Georgia is currently one of only two states that does not offer need-based financial aid for students.
Abrams campaign citied studies projecting the potential for billions in economic impact. In 2021, the fiscal note to bill legalizing sports betting found the increase in annual net revenue to the state would be between $23.8 million and $37.9 million in fiscal year 2023, the first year in which sports betting would be operational under the law.
According to a 2015 study prepared for the legislature, a plan for six casinos could have a $5 billion economic impact, create over 30,000 permanent jobs and bring $288 million in tax revenue. Abrams said with three casinos as an initial target, Georgia could net between $150-200 million per year.

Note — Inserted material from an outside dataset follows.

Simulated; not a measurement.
{"formula": "C41H35FeNP2", "space_group": "P1", "property": "electric field gradients and quadrupole couplings", "method": {"name": "r²SCAN+rVV10", "program": "dft", "known_error": "In our tests on 74 crystals, 83 quadrupole couplings of various elements lay typically 10% from the measured ones, and within 25% four times in five, though small ones can be far off."}, "notes": ["The gradients are for atoms at rest. Vzz is the tensor's principal value of largest size. A coupling is the size of eQVzz/h, for the isotope's tabulated quadrupole moment Q (Stone, IAEA, INDC(NDS)-0833, 2021). A site's number counts its element's sites in the structure's order.", "Our tests had no ²H, and no ¹⁴N in a molecule. Where water or a CH₃, NH₃ or NH₄ group turns, a measured coupling is an average, and can be far smaller.", "The remaining notes are on the crystal's structure and ground state.", "In a crystal of molecules, the gap in r²SCAN+rVV10 was typically 35 to 45% narrower than by G₀W₀ in our tests."], "caution": "Some of these results are doubtful; see the notes after them.", "values": {"sites": {"N": {"Vzz_1e21_V_per_m2": -7.28, "asymmetry": 0.36, "Vzz_axis": "towards a neighbouring C", "isotope": "14N", "quadrupole_coupling_size_MHz": 3.6, "highest_NQR_line_MHz": 3.02}, "H1": {"Vzz_1e21_V_per_m2": 2.81, "asymmetry": 0.02, "isotope": "2H", "quadrupole_coupling_size_MHz": 0.194, "highest_NQR_line_MHz": 0.147}, "H2": {"Vzz_1e21_V_per_m2": 2.65, "asymmetry": 0.02, "isotope": "2H", "quadrupole_coupling_size_MHz": 0.183, "highest_NQR_line_MHz": 0.138}, "H3": {"Vzz_1e21_V_per_m2": 2.78, "asymmetry": 0.12, "isotope": "2H", "quadrupole_coupling_size_MHz": 0.192, "highest_NQR_line_MHz": 0.15}, "H4": {"Vzz_1e21_V_per_m2": 2.88, "asymmetry": 0.06, "isotope": "2H", "quadrupole_coupling_size_MHz": 0.199, "highest_NQR_line_MHz": 0.152}, "H5": {"Vzz_1e21_V_per_m2": 2.76, "asymmetry": 0.04, "isotope": "2H", "quadrupole_coupling_size_MHz": 0.19, "highest_NQR_line_MHz": 0.145}, "H6": {"Vzz_1e21_V_per_m2": 2.89, "asymmetry": 0.06, "isotope": "2H", "quadrupole_coupling_size_MHz": 0.2, "highest_NQR_line_MHz": 0.153}, "H7": {"Vzz_1e21_V_per_m2": 2.91, "asymmetry": 0.06, "isotope": "2H", "quadrupole_coupling_size_MHz": 0.201, "highest_NQR_line_MHz": 0.154}, "H8": {"Vzz_1e21_V_per_m2": 2.87, "asymmetry": 0.05, "isotope": "2H", "quadrupole_coupling_size_MHz": 0.198, "highest_NQR_line_MHz": 0.151}, "H9": {"Vzz_1e21_V_per_m2": 2.89, "asymmetry": 0.07, "isotope": "2H", "quadrupole_coupling_size_MHz": 0.2, "highest_NQR_line_MHz": 0.153}, "H10": {"Vzz_1e21_V_per_m2": 2.88, "asymmetry": 0.06, "isotope": "2H", "quadrupole_coupling_size_MHz": 0.199, "highest_NQR_line_MHz": 0.152}, "H11": {"Vzz_1e21_V_per_m2": 2.91, "asymmetry": 0.07, "isotope": "2H", "quadrupole_coupling_size_MHz": 0.201, "highest_NQR_line_MHz": 0.154}, "H12": {"Vzz_1e21_V_per_m2": 2.86, "asymmetry": 0.07, "isotope": "2H", "quadrupole_coupling_size_MHz": 0.198, "highest_NQR_line_MHz": 0.151}, "H13": {"Vzz_1e21_V_per_m2": 2.89, "asymmetry": 0.06, "isotope": "2H", "quadrupole_coupling_size_MHz": 0.2, "highest_NQR_line_MHz": 0.153}, "H14": {"Vzz_1e21_V_per_m2": 2.87, "asymmetry": 0.06, "isotope": "2H", "quadrupole_coupling_size_MHz": 0.199, "highest_NQR_line_MHz": 0.152}, "H15": {"Vzz_1e21_V_per_m2": 2.88, "asymmetry": 0.06, "isotope": "2H", "quadrupole_coupling_size_MHz": 0.199, "highest_NQR_line_MHz": 0.152}, "H16": {"Vzz_1e21_V_per_m2": 2.91, "asymmetry": 0.06, "isotope": "2H", "quadrupole_coupling_size_MHz": 0.201, "highest_NQR_line_MHz": 0.154}, "H17": {"Vzz_1e21_V_per_m2": 2.96, "asymmetry": 0.06, "isotope": "2H", "quadrupole_coupling_size_MHz": 0.205, "highest_NQR_line_MHz": 0.157}, "H18": {"Vzz_1e21_V_per_m2": 2.91, "asymmetry": 0.05, "isotope": "2H", "quadrupole_coupling_size_MHz": 0.201, "highest_NQR_line_MHz": 0.153}, "H19": {"Vzz_1e21_V_per_m2": 2.87, "asymmetry": 0.06, "isotope": "2H", "quadrupole_coupling_size_MHz": 0.198, "highest_NQR_line_MHz": 0.151}, "H20": {"Vzz_1e21_V_per_m2": 2.93, "asymmetry": 0.05, "isotope": "2H", "quadrupole_coupling_size_MHz": 0.202, "highest_NQR_line_MHz": 0.154}, "H21": {"Vzz_1e21_V_per_m2": 2.88, "asymmetry": 0.05, "isotope": "2H", "quadrupole_coupling_size_MHz": 0.199, "highest_NQR_line_MHz": 0.152}, "H22": {"Vzz_1e21_V_per_m2": 2.95, "asymmetry": 0.04, "isotope": "2H", "quadrupole_coupling_size_MHz": 0.204, "highest_NQR_line_MHz": 0.155}, "H23": {"Vzz_1e21_V_per_m2": 2.89, "asymmetry": 0.07, "isotope": "2H", "quadrupole_coupling_size_MHz": 0.2, "highest_NQR_line_MHz": 0.153}, "H24": {"Vzz_1e21_V_per_m2": 2.82, "asymmetry": 0.06, "isotope": "2H", "quadrupole_coupling_size_MHz": 0.195, "highest_NQR_line_MHz": 0.149}, "H25": {"Vzz_1e21_V_per_m2": 2.84, "asymmetry": 0.05, "isotope": "2H", "quadrupole_coupling_size_MHz": 0.196, "highest_NQR_line_MHz": 0.15}, "H26": {"Vzz_1e21_V_per_m2": 2.99, "asymmetry": 0.07, "isotope": "2H", "quadrupole_coupling_size_MHz": 0.206, "highest_NQR_line_MHz": 0.158}, "H27": {"Vzz_1e21_V_per_m2": 2.92, "asymmetry": 0.05, "isotope": "2H", "quadrupole_coupling_size_MHz": 0.202, "highest_NQR_line_MHz": 0.154}, "H28": {"Vzz_1e21_V_per_m2": 2.88, "asymmetry": 0.06, "isotope": "2H", "quadrupole_coupling_size_MHz": 0.199, "highest_NQR_line_MHz": 0.153}, "H29": {"Vzz_1e21_V_per_m2": 2.87, "asymmetry": 0.06, "isotope": "2H", "quadrupole_coupling_size_MHz": 0.198, "highest_NQR_line_MHz": 0.152}, "H30": {"Vzz_1e21_V_per_m2": 2.86, "asymmetry": 0.07, "isotope": "2H", "quadrupole_coupling_size_MHz": 0.198, "highest_NQR_line_MHz": 0.152}, "H31": {"Vzz_1e21_V_per_m2": 2.78, "asymmetry": 0.02, "isotope": "2H", "quadrupole_coupling_size_MHz": 0.192, "highest_NQR_line_MHz": 0.145}, "H32": {"Vzz_1e21_V_per_m2": 2.9, "asymmetry": 0.06, "isotope": "2H", "quadrupole_coupling_size_MHz": 0.2, "highest_NQR_line_MHz": 0.153}, "H33": {"Vzz_1e21_V_per_m2": 2.86, "asymmetry": 0.07, "isotope": "2H", "quadrupole_coupling_size_MHz": 0.198, "highest_NQR_line_MHz": 0.152}, "H34": {"Vzz_1e21_V_per_m2": 2.84, "asymmetry": 0.05, "isotope": "2H", "quadrupole_coupling_size_MHz": 0.196, "highest_NQR_line_MHz": 0.15}, "H35": {"Vzz_1e21_V_per_m2": 2.83, "asymmetry": 0.07, "isotope": "2H", "quadrupole_coupling_size_MHz": 0.195, "highest_NQR_line_MHz": 0.15}, "Fe": {"Vzz_1e21_V_per_m2": 7.43, "asymmetry": 0.53}, "C1": {"Vzz_1e21_V_per_m2": -4.07, "asymmetry": 0.05}, "C2": {"Vzz_1e21_V_per_m2": -3.07, "asymmetry": 0.79}, "C3": {"Vzz_1e21_V_per_m2": 3.06, "asymmetry": 0.11}, "C4": {"Vzz_1e21_V_per_m2": 2.89, "asymmetry": 0.18}, "C5": {"Vzz_1e21_V_per_m2": 2.87, "asymmetry": 0.23}, "C6": {"Vzz_1e21_V_per_m2": 3.27, "asymmetry": 0.09}, "C7": {"Vzz_1e21_V_per_m2": 2.07, "asymmetry": 0.83}, "C8": {"Vzz_1e21_V_per_m2": 2.97, "asymmetry": 0.08}, "C9": {"Vzz_1e21_V_per_m2": 3.13, "asymmetry": 0.03}, "C10": {"Vzz_1e21_V_per_m2": 2.56, "asymmetry": 0.48}, "C11": {"Vzz_1e21_V_per_m2": 2.69, "asymmetry": 0.2}, "C12": {"Vzz_1e21_V_per_m2": 3.16, "asymmetry": 0.12}, "C13": {"Vzz_1e21_V_per_m2": 2.58, "asymmetry": 0.18}, "C14": {"Vzz_1e21_V_per_m2": 3.23, "asymmetry": 0.05}, "C15": {"Vzz_1e21_V_per_m2": 2.93, "asymmetry": 0.2}, "C16": {"Vzz_1e21_V_per_m2": 3.17, "asymmetry": 0.07}, "C17": {"Vzz_1e21_V_per_m2": 2.83, "asymmetry": 0.18}, "C18": {"Vzz_1e21_V_per_m2": 1.7, "asymmetry": 0.21}, "C19": {"Vzz_1e21_V_per_m2": 2.53, "asymmetry": 0.17}, "C20": {"Vzz_1e21_V_per_m2": 3.16, "asymmetry": 0.12}, "C21": {"Vzz_1e21_V_per_m2": 2.41, "asymmetry": 0.27}, "C22": {"Vzz_1e21_V_per_m2": 2.87, "asymmetry": 0.22}, "C23": {"Vzz_1e21_V_per_m2": 2.8, "asymmetry": 0.13}, "C24": {"Vzz_1e21_V_per_m2": 2.87, "asymmetry": 0.1}, "C25": {"Vzz_1e21_V_per_m2": 3.04, "asymmetry": 0.07}, "C26": {"Vzz_1e21_V_per_m2": 2.8, "asymmetry": 0.09}, "C27": {"Vzz_1e21_V_per_m2": 1.76, "asymmetry": 0.25}, "C28": {"Vzz_1e21_V_per_m2": 2.48, "asymmetry": 0.28}, "C29": {"Vzz_1e21_V_per_m2": 2.39, "asymmetry": 0.47}, "C30": {"Vzz_1e21_V_per_m2": 3.01, "asymmetry": 0.11}, "C31": {"Vzz_1e21_V_per_m2": 2.31, "asymmetry": 0.5}, "C32": {"Vzz_1e21_V_per_m2": 3.2, "asymmetry": 0.09}, "C33": {"Vzz_1e21_V_per_m2": 2.92, "asymmetry": 0.09}, "C34": {"Vzz_1e21_V_per_m2": -0.68, "asymmetry": 0.96}, "C35": {"Vzz_1e21_V_per_m2": 2.26, "asymmetry": 0.51}, "C36": {"Vzz_1e21_V_per_m2": 2.87, "asymmetry": 0.15}, "C37": {"Vzz_1e21_V_per_m2": 3.36, "asymmetry": 0.1}, "C38": {"Vzz_1e21_V_per_m2": 2.5, "asymmetry": 0.39}, "C39": {"Vzz_1e21_V_per_m2": -4.01, "asymmetry": 0.11}, "C40": {"Vzz_1e21_V_per_m2": 2.85, "asymmetry": 0.11}, "C41": {"Vzz_1e21_V_per_m2": -1.09, "asymmetry": 0.89}, "P1": {"Vzz_1e21_V_per_m2": -7.77, "asymmetry": 0.11}, "P2": {"Vzz_1e21_V_per_m2": -7.28, "asymmetry": 0.24}}}, "structure": {"cell": {"a": 9.251, "b": 10.229, "c": 10.223, "alpha": 112.95, "beta": 111.93, "gamma": 98.11}, "sites": [["N", "1a", -0.0035, -0.0112, -0.0002], ["H", "1a", 0.0134, 0.2767, 0.4537], ["H", "1a", 0.0314, 0.0189, 0.2734], ["H", "1a", 0.0307, 0.7912, 0.6829], ["H", "1a", 0.0726, 0.4192, 0.099], ["H", "1a", 0.105, 0.0715, 0.4807], ["H", "1a", 0.1323, 0.6991, 0.8889], ["H", "1a", 0.1625, 0.4662, 0.4408], ["H", "1a", 0.1879, 0.6681, 0.1302], ["H", "1a", 0.1973, 0.8902, 0.4483], ["H", "1a", 0.2164, 0.3049, 0.7507], ["H", "1a", 0.2109, 0.2892, 0.2545], ["H", "1a", 0.3308, 0.7167, 0.5074], ["H", "1a", 0.3437, 0.7327, 0.811], ["H", "1a", 0.3405, 0.1945, 0.0818], ["H", "1a", 0.3533, 0.3468, 0.5422], ["H", "1a", 0.3875, 0.9673, 0.8464], ["H", "1a", 0.4059, 0.91, 0.2888], ["H", "1a", 0.4707, 0.6185, 0.6402], ["H", "1a", 0.5046, 0.4643, 0.8689], ["H", "1a", 0.4938, 0.6597, 0.2189], ["H", "1a", 0.5022, 0.8431, 0.1078], ["H", "1a", 0.5337, 0.0666, 0.6106], ["H", "1a", 0.5955, 0.1392, 0.1825], ["H", "1a", 0.6169, 0.3061, 0.649], ["H", "1a", 0.6766, 0.1253, 0.9604], ["H", "1a", 0.679, 0.666, 0.4982], ["H", "1a", 0.7027, 0.9184, 0.7395], ["H", "1a", 0.736, 0.3766, 0.9738], ["H", "1a", 0.7529, 0.6096, 0.7642], ["H", "1a", 0.7204, 0.5617, 0.2393], ["H", "1a", 0.8327, 0.1478, 0.2736], ["H", "1a", 0.8543, 0.3877, 0.2991], ["H", "1a", 0.9084, 0.7152, 0.0571], ["H", "1a", 0.9055, 0.198, 0.8265], ["H", "1a", 0.9672, 0.4795, 0.6174], ["Fe", "1a", 0.7377, 0.9387, 0.4823], ["C", "1a", 0.0141, 0.9476, 0.8853], ["C", "1a", 0.0319, 0.9066, 0.743], ["C", "1a", 0.0506, 0.4316, 0.9933], ["C", "1a", 0.0852, 0.5887, 0.8751], ["C", "1a", 0.1022, 0.5417, 0.4114], ["C", "1a", 0.1156, 0.5719, 1.0108], ["C", "1a", 0.1146, 0.0304, 0.7254], ["C", "1a", 0.1207, 0.7808, 0.4153], ["C", "1a", 0.197, 0.6822, 0.4501], ["C", "1a", 0.2808, 0.123, 0.7876], ["C", "1a", 0.3167, 0.2643, 0.7941], ["C", "1a", 0.3288, 0.2734, 0.304], ["C", "1a", 0.4137, 0.0755, 0.8496], ["C", "1a", 0.4004, 0.2178, 0.2057], ["C", "1a", 0.4073, 0.3043, 0.4633], ["C", "1a", 0.4791, 0.3544, 0.862], ["C", "1a", 0.4682, 0.7305, 0.866], ["C", "1a", 0.4795, 0.8778, 0.3736], ["C", "1a", 0.5266, 0.7468, 0.338], ["C", "1a", 0.5387, 0.6656, 0.7695], ["C", "1a", 0.5479, 0.9619, 0.5445], ["C", "1a", 0.5759, 0.1652, 0.9151], ["C", "1a", 0.5466, 0.1882, 0.2643], ["C", "1a", 0.5563, 0.2796, 0.5238], ["C", "1a", 0.5566, 0.7913, 0.0323], ["C", "1a", 0.6097, 0.3055, 0.922], ["C", "1a", 0.6228, 0.7489, 0.4854], ["C", "1a", 0.6351, 0.8824, 0.6127], ["C", "1a", 0.6265, 0.2186, 0.4243], ["C", "1a", 0.6972, 0.6602, 0.8388], ["C", "1a", 0.7156, 0.7859, 0.1027], ["C", "1a", 0.7847, 0.7194, 0.0042], ["C", "1a", 0.8544, 0.5967, 0.2991], ["C", "1a", 0.9196, 0.1658, 0.3915], ["C", "1a", 0.9275, 0.3226, 0.7039], ["C", "1a", 0.9303, 0.4981, 0.3333], ["C", "1a", 0.9562, 0.3076, 0.8405], ["C", "1a", 0.9487, 0.7398, 0.3415], ["C", "1a", 0.9524, 0.9816, 0.6376], ["C", "1a", 0.9917, 0.4647, 0.7224], ["C", "1a", 0.9962, 0.0408, 0.3688], ["P", "1a", 0.8015, 0.1583, 0.503], ["P", "1a", 0.8412, 0.8723, 0.3214]], "relaxed_in": "r²SCAN+rVV10", "starting_structure": "a measured one from the Crystallography Open Database"}, "ground_state": {"method": "r²SCAN+rVV10", "program": "dft", "energy_above_hull_meV_per_atom": 211, "magnetic_order": "none"}, "notes_on_the_results": {"notes": ["By Löwdin's projections, N's p orbital along the axis of Vzz holds 1.50 electrons, and the two across it 1.14 each on average. These counts move charge from anions to cations, so they compare only between sites with like neighbours, and to about 0.03 electron. In our tests such counts followed large changes of a gradient, but not always those of about 10%.", "Where the asymmetry is near 1, Vzz's sign and axis say little.", "The remaining notes are on the crystal's structure and ground state.", "Its volume ends 7% smaller than in the measured structure from which it began. The calculation leaves out thermal and zero-point expansion."]}, "run_times": {"this_property": ["r²SCAN+rVV10 single point with electric field gradients (80 atoms, 4×4×4 k-mesh): 39 s on 16 vCPUs (AMD EPYC).", "r²SCAN+rVV10 single point (80 atoms, 4×4×4 k-mesh): 2.5 min on 16 vCPUs (Intel Xeon).", "Together these used 51 vCPU-minutes."]}}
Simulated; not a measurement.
{"formula": "Tl2BiP2S7", "space_group": "C2/c", "property": "relaxed structure and ground state", "method": {"name": "PBEsol", "program": "VASP 6.6.1", "in_general": "The crystal is relaxed with density functional theory in VASP, a plane-wave PAW code, using PBEsol, a GGA functional, with spin. DFT starts from a learned potential's guess (PET-MAD or PET-OMat) where that lies near the starting structure, and from the starting structure too where the guess goes far. A few collinear magnetic orders are tried wherever a moment survives, and the relaxation keeps the starting symmetry unless such an order lowers it. All this is at 0 K, for perfectly ordered crystals, without zero-point energy, spin–orbit coupling, a Hubbard U or long-range dispersion forces. VASP gives the energies, forces and stresses, and our own optimiser moves the atoms and the cell, with the stress corrected for the finite cutoff.", "caveats": ["Spin–orbit coupling, which is left out, may narrow this gap. In our tests on 266 insulators with bismuth, pooled over methods from PBE and r²SCAN to hybrids and G₀W₀, it took 0.45 eV off the gap in the median, and up to 1.7."]}, "structure": {"cell": {"a": 23.019, "b": 6.629, "c": 18.454, "beta": 120.53}, "sites": [["Tl", "8f", 0.0046, 0.0413, 0.3747], ["Tl", "8f", 0.1755, 0.4943, 0.5262], ["Bi", "8f", 0.1621, 0.4412, 0.7448], ["P", "8f", 0.0489, 0.4675, 0.8102], ["P", "8f", 0.1639, 0.0153, 0.1363], ["S", "8f", 0.0254, 0.4706, 0.9005], ["S", "8f", 0.0972, 0.2102, 0.8076], ["S", "8f", 0.0987, 0.2227, 0.5857], ["S", "8f", 0.101, 0.2876, 0.3067], ["S", "8f", 0.1054, 0.2683, 0.1034], ["S", "8f", 0.2184, 0.0257, 0.7657], ["S", "8f", 0.2296, 0.0233, 0.092]], "relaxed_in": "PBEsol", "starting_structure": "a measured one from the Crystallography Open Database", "before_relaxation": {"space_group": "C2/c", "cell": {"a": 22.964, "b": 6.694, "c": 18.472, "beta": 121.2}, "sites": [["Tl", "8f", 0.011, 0.0234, 0.3864], ["Tl", "8f", 0.1819, 0.4988, 0.5269], ["Bi", "8f", 0.1605, 0.4558, 0.7454], ["P", "8f", 0.0488, 0.4824, 0.8112], ["P", "8f", 0.1624, 0.0021, 0.1348], ["S", "8f", 0.0242, 0.4837, 0.8996], ["S", "8f", 0.0985, 0.2295, 0.8104], ["S", "8f", 0.0986, 0.2356, 0.5827], ["S", "8f", 0.1015, 0.2754, 0.3088], ["S", "8f", 0.1048, 0.252, 0.0982], ["S", "8f", 0.2168, 0.0349, 0.7642], ["S", "8f", 0.2305, 0.0085, 0.0931]]}}, "values": {"volume_Å3_per_atom": 25.27, "density_g_per_cm3": 4.95, "formation_energy_eV_per_atom": -0.385, "band_gap_eV": 1.93, "least_direct_gap_eV": 2.02, "magnetic_order": "none"}, "measured": ["Measured at 175 K: a = 22.964 Å, b = 6.694 Å, c = 18.472 Å and β = 121.20° (McGuire et al., Chemistry of Materials, 2005; COD 4000519). The relaxed volume is 0.1% smaller. In the measured cell, the relaxed fractional coordinates put every atom within 0.23 Å of its measured place."], "notes_on_the_results": {"notes": ["Relaxed Tl₂BiP₂S₇: space group C2/c, 48 atoms in the primitive cell, 25.27 Å³ per atom, 4.95 g/cm³", "Neighbours: Tl1 has 9 S at 3.14 to 3.57 Å [1 more S at 4.18 Å]. Tl2 has 6 S at 3.04 to 3.64 Å [2 more S at 3.76 to 3.80 Å]. Bi has 7 S at 2.77 to 2.98 Å. P1 has 3 S (1 at 2.00, 1 at 2.04 and 1 at 2.05 Å) and 1 P at 2.22 Å. P2 has 4 S (1 at 2.04, 2 at 2.05 and 1 at 2.08 Å). S1 has 1 P at 2.00 Å and 3 Tl (1 at 3.04, 1 at 3.27 and 1 at 3.43 Å). S2, S4 and S5 have 1 P at 2.04 to 2.05 Å, 1 Bi at 2.77 to 2.96 Å and 2 Tl at 3.07 to 3.46 Å. S3 has 1 P at 2.05 Å, 1 Bi at 2.92 Å and 3 Tl (1 at 3.09, 1 at 3.32 and 1 at 3.57 Å). S6 has 1 P at 2.08 Å, 2 Bi at 2.91 and 2.98 Å and 1 Tl at 3.35 Å. S7 has 1 P at 2.05 Å, 1 Bi at 2.78 Å (P–S–Bi 90°) and 2 Tl at 3.42 and 3.64 Å. The shortest Tl–P distance is 3.56 Å.", "DFT ends in this structure both from the starting structure and from a learned potential's guess.", "Formation energy: −0.385 eV per atom, from hcp Tl (space group P6_3/mmc), rhombohedral Bi (space group R-3m), black P (space group Cmce; measured enthalpies usually start from red P or else from white P, which lies higher) and orthorhombic S₈ (space group Fddd).", "Magnetism: no moments survive from a start with parallel spins.", "Band gap (PBEsol): 1.93 eV, indirect, from a point near k = (0.79, 0.37, 0.03) to a point near k = (0.36, 0, −0.59). The least direct gap is 2.02 eV, at a point near k = (0.48, 0, 0.29). Spin–orbit coupling, which is left out, may narrow this gap. In our tests on 266 insulators with bismuth, pooled over methods from PBE and r²SCAN to hybrids and G₀W₀, it took 0.45 eV off the gap in the median, and up to 1.7. Here k is in the reciprocal axes of the conventional cell."]}, "run_times": {"this_calculation": ["The learned potential PET-MAD, first guess at the structure, which DFT may not use (48 atoms): 35 s on 4 vCPUs (AMD EPYC).", "VASP, PBEsol single point, 2 runs (48 atoms, 5 k-points, spin-polarised, light settings): 5.0 to 5.2 min each on 32 vCPUs (AMD EPYC).", "The learned potential PET-OMat, finite-difference Hessian to precondition DFT's relaxation, 3 runs (48 atoms): 16 to 17 s each on 4 vCPUs (Intel Xeon), summing to 50 s.", "VASP, PBEsol relaxation, 3 runs (48 atoms): from 8.9 min (3 k-points, 5 steps) to 17 min (5 k-points, 6 steps) on 32 vCPUs, summing to 42 min.", "VASP, PBEsol single point with band energies (48 atoms, 10 k-points, bands at 113 k-points): 57 min on 32 vCPUs (AMD EPYC).", "Together these used 58 vCPU-hours."]}}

“There’s also the opportunity for Georgia to generate tax revenue for itself, albeit how much would depend on tax rate, the number of operators, and whether wagering would be in person, online, or both,” Zochodne said. “In Tennessee, where sports betting is conducted purely online, bookmakers took about $215.8 million in bets during June, which translated into about $2.6 million in tax for the state. Given the lack of legal options at the moment in Alabama, Florida, and South Carolina, there’s an opportunity for Georgia to attract bettors from across state lines as well.”
On Tuesday, Abrams also announced she would use the state’s budget surplus to finance a tax refund.
Also on Thursday, Gov. Brian Kemp - the man Abrams hope to unseat this fall - was expected to release details of his inflation reduction plan.
This is Abrams’ second bid to become the nation’s only Black female governor. She and Kemp faced each other in 2018 in a race to succeed then-Gov. Nathan Deal. Kemp won that contest by only a few thousand votes, and Abrams has yet to concede the election.